25.cpp

#include <bits/stdc++.h>
using namespace std;

void print(map<int,string> &m){
    cout<<m.size()<<endl;
    for (auto &pr : m)
    {   
    // accessing value of map is also O(logN) 
    // as we are accessing each value in map in one iteration of loop it is O(logN) and there are N iterations
        cout<<pr.first<<" "<<pr.second<<"\n";
    }
    // thus this loop is N(logN)
}

int main() {

        // MAP
        // map is not continous
        // thus we can't do it+1, but instead we can do it++ where it is iterator
        // map stores key in sorted fashion and only unique keys exists
        // map internally works using red black trees

        // map<int, string> m;
        // m[1] = "abc";   // this operation is O(logN) time where N is the current size of map
        // m[5] = "cdc";
        // m[3] = "acd";
        // m.insert({4, "afg"}); //map stores a pair
        // m.insert(make_pair(4, "afg"));

        // // map<int, string>::iterator it;
        // // for (it = m.begin(); it != m.end(); it++)

> **AIM OF THE EXERCISE**: Check each statement against the code in 25.cpp and answer yes if it agrees or no if it does not, quoting the words that decide it. 1. A map keeps its keys in sorted fashion. 2. Internally, a map works using hash tables. 3. With a map, it+1 can be done.

> **DATA UNDER STUDY**:

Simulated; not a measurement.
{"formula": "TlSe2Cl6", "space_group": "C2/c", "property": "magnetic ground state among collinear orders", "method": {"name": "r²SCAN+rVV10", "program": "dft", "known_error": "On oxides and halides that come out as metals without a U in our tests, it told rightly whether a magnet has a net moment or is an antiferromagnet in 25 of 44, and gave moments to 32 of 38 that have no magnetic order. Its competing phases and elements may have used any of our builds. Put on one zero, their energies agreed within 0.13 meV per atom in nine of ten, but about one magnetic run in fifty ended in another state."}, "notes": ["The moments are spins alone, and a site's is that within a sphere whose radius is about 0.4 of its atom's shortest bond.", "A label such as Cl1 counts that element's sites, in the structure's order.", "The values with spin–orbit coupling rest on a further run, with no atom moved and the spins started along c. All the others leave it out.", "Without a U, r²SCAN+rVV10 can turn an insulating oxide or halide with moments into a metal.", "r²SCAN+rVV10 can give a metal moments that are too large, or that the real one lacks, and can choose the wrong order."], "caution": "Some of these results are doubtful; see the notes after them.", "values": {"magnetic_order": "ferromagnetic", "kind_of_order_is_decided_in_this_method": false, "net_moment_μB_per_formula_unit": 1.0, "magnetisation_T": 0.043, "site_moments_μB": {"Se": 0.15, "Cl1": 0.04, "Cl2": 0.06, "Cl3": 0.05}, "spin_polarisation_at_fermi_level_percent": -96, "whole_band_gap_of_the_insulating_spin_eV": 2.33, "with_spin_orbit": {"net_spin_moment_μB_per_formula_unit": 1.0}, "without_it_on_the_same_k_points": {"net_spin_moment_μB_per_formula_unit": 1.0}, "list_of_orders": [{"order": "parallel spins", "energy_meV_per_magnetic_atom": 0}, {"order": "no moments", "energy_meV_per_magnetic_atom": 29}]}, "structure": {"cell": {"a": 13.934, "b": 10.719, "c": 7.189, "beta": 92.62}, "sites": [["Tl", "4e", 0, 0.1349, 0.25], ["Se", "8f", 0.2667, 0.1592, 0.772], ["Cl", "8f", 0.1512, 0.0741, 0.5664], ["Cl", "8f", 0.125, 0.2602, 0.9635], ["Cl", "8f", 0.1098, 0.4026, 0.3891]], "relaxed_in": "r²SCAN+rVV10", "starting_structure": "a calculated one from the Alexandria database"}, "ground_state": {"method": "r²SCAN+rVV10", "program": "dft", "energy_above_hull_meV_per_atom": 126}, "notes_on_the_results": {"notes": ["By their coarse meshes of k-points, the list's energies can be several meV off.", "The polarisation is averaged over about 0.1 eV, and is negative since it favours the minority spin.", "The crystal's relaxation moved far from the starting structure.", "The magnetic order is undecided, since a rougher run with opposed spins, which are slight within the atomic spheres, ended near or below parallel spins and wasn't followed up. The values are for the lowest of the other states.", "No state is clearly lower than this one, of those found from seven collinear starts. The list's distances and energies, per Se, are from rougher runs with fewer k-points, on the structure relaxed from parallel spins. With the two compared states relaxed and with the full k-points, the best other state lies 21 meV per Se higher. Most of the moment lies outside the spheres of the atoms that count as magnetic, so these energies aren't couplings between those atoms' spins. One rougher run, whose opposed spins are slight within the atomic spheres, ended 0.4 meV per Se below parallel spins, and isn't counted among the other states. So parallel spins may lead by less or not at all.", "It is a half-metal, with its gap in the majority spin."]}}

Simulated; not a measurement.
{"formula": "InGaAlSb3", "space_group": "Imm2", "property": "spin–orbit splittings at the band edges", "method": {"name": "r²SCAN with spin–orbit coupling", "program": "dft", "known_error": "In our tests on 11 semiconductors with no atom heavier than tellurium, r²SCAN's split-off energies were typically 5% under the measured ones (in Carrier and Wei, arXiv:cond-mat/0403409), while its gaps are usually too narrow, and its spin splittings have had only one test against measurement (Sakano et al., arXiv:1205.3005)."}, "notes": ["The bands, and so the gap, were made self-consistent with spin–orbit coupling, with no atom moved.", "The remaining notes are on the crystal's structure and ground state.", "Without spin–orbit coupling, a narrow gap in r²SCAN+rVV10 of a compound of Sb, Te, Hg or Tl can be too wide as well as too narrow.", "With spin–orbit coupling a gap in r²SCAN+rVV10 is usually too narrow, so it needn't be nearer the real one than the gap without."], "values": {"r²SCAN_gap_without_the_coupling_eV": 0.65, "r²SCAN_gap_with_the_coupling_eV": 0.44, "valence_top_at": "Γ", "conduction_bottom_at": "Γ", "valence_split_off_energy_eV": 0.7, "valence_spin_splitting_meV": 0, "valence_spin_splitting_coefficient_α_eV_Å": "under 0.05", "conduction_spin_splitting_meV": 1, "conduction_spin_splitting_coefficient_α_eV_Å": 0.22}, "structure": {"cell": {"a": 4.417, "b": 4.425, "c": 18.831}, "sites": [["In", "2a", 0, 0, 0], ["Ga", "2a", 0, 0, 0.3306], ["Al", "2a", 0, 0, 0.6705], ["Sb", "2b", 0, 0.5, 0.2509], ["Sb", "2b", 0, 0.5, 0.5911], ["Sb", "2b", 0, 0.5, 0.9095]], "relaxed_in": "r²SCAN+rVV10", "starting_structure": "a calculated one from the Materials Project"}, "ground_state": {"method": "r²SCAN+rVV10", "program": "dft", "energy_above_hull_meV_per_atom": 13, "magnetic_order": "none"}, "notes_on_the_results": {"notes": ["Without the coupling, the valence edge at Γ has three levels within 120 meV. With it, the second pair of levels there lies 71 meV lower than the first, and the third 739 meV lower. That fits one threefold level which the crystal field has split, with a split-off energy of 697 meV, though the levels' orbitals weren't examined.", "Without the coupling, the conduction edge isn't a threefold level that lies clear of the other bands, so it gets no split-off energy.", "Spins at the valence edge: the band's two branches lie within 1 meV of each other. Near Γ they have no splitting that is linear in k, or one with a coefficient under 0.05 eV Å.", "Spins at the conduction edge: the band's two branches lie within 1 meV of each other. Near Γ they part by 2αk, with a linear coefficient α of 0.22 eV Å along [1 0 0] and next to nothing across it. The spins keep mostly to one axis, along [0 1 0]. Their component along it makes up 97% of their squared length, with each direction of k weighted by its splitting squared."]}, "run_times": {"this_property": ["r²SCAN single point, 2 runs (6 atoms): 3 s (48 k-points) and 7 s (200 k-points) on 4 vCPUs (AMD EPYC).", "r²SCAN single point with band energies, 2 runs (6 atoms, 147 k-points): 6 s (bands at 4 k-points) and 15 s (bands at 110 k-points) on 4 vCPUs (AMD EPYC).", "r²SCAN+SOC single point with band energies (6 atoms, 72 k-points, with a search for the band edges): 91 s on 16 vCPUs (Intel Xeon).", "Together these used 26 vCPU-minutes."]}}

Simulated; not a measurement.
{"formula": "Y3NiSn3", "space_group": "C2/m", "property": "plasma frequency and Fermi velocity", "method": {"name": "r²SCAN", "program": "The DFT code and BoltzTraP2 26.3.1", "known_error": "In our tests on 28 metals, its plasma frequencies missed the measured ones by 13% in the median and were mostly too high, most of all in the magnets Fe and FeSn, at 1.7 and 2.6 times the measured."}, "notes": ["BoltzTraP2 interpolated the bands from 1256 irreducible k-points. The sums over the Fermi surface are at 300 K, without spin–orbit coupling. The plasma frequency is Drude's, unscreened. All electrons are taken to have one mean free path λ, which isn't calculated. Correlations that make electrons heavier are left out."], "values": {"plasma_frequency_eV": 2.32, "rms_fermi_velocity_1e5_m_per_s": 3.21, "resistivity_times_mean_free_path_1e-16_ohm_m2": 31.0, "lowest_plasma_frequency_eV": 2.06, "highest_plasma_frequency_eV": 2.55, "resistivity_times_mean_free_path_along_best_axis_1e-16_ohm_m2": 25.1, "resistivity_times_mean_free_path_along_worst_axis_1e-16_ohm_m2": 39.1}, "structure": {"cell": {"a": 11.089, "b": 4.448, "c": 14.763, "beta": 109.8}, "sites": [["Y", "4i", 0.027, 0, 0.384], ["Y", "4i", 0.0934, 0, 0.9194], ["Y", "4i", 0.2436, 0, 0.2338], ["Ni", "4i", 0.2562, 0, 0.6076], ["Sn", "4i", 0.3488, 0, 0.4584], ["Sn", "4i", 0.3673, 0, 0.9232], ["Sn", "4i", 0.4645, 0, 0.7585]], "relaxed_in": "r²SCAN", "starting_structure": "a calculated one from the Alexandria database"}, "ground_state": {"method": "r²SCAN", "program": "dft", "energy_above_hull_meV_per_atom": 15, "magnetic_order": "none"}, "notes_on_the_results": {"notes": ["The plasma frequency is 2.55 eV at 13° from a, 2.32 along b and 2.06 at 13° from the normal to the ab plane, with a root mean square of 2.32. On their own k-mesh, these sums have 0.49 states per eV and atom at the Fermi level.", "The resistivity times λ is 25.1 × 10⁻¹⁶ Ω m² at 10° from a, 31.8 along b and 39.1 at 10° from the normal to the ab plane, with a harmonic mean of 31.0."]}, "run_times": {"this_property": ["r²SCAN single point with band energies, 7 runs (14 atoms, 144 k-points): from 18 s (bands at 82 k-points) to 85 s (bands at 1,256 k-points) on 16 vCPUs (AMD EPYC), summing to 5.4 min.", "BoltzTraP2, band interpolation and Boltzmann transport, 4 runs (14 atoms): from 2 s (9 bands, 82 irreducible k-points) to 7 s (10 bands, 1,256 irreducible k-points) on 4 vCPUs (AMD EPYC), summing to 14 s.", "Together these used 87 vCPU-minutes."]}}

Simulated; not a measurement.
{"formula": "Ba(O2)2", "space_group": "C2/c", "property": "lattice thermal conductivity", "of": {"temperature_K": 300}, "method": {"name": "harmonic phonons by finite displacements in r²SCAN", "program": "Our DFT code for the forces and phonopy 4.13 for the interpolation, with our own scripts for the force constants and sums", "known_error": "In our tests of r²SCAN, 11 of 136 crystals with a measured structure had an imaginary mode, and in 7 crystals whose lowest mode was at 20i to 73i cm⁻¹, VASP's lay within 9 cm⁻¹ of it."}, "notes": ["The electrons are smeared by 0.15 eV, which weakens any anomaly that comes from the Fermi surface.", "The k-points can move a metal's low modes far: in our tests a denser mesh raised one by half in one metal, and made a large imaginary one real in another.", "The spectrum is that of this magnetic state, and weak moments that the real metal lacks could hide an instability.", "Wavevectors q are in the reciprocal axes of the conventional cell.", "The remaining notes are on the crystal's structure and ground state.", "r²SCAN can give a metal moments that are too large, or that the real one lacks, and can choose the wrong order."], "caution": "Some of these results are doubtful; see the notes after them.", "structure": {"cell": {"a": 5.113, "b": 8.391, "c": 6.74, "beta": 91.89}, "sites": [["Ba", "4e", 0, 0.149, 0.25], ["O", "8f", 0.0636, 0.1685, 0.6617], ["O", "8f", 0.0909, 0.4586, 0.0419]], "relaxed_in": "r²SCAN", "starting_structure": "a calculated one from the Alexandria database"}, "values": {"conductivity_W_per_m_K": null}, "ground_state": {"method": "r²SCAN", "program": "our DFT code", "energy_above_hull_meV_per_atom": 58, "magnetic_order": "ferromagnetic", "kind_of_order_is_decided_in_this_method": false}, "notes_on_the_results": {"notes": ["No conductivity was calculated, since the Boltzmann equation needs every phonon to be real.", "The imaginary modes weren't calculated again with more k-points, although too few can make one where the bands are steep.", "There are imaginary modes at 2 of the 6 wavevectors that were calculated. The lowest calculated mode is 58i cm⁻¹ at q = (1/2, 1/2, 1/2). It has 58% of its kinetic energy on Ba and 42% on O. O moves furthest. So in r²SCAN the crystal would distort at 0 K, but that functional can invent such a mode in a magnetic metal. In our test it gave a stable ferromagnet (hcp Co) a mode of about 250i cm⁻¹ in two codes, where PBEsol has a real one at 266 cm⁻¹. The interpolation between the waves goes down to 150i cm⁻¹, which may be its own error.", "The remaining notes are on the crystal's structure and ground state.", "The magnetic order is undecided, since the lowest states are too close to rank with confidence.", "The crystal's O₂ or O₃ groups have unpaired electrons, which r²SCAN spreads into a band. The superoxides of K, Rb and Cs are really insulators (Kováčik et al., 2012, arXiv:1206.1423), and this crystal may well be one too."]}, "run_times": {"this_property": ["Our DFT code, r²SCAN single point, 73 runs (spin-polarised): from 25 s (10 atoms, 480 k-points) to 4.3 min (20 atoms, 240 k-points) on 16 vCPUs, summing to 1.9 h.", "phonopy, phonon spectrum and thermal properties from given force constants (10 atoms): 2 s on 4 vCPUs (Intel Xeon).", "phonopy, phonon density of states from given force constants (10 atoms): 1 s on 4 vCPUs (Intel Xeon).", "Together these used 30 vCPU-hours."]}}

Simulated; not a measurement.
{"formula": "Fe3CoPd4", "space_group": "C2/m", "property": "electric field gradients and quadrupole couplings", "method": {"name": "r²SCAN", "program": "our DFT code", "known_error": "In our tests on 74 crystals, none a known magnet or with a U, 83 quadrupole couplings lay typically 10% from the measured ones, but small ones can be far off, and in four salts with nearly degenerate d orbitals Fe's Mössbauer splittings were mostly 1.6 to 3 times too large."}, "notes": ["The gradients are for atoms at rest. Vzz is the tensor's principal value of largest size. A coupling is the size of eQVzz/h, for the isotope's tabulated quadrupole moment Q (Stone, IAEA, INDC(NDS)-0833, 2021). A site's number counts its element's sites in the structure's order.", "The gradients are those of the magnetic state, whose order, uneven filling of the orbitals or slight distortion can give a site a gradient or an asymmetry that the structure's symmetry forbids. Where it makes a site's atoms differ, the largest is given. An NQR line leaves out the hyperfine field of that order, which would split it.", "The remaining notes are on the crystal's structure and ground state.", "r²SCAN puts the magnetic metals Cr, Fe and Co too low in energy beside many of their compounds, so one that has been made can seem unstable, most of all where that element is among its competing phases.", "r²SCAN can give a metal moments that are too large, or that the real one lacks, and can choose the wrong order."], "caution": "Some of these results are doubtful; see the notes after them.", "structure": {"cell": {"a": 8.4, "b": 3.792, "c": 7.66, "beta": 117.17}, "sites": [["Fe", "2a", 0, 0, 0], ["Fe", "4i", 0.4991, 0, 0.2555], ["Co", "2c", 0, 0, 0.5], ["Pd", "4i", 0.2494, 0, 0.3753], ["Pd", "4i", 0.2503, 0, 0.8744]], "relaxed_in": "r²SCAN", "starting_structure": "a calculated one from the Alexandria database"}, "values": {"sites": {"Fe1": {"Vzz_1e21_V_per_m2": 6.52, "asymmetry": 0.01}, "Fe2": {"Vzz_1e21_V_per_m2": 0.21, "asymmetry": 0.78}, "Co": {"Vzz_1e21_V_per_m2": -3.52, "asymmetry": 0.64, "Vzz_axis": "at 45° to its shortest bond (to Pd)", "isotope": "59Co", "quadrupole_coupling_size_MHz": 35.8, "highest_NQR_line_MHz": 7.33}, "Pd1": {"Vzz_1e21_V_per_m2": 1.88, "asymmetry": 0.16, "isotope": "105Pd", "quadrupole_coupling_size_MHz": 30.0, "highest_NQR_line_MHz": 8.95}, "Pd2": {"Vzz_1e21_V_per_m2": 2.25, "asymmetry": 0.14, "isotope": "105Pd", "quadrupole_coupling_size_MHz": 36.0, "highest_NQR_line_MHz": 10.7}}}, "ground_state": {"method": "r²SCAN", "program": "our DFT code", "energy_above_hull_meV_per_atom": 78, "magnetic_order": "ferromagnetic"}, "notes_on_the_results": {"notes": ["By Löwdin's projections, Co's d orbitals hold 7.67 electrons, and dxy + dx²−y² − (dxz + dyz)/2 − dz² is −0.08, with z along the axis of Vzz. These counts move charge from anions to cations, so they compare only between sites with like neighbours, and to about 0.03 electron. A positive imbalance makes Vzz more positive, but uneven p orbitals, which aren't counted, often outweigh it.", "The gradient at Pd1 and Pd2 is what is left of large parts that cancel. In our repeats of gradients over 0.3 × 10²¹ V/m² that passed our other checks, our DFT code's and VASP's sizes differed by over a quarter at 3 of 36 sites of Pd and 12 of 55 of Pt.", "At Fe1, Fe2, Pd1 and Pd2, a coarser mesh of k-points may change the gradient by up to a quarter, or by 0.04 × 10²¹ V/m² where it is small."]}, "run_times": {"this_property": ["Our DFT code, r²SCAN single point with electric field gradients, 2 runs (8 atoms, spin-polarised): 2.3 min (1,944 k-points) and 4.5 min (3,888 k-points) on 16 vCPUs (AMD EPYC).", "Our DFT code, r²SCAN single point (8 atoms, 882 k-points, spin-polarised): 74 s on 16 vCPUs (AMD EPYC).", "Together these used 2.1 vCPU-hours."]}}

> **ANSWER BOX**:
1. Yes: "map stores key in sorted fashion"
2. No: "map internally works using red black trees"
3. No: "we can't do it+1"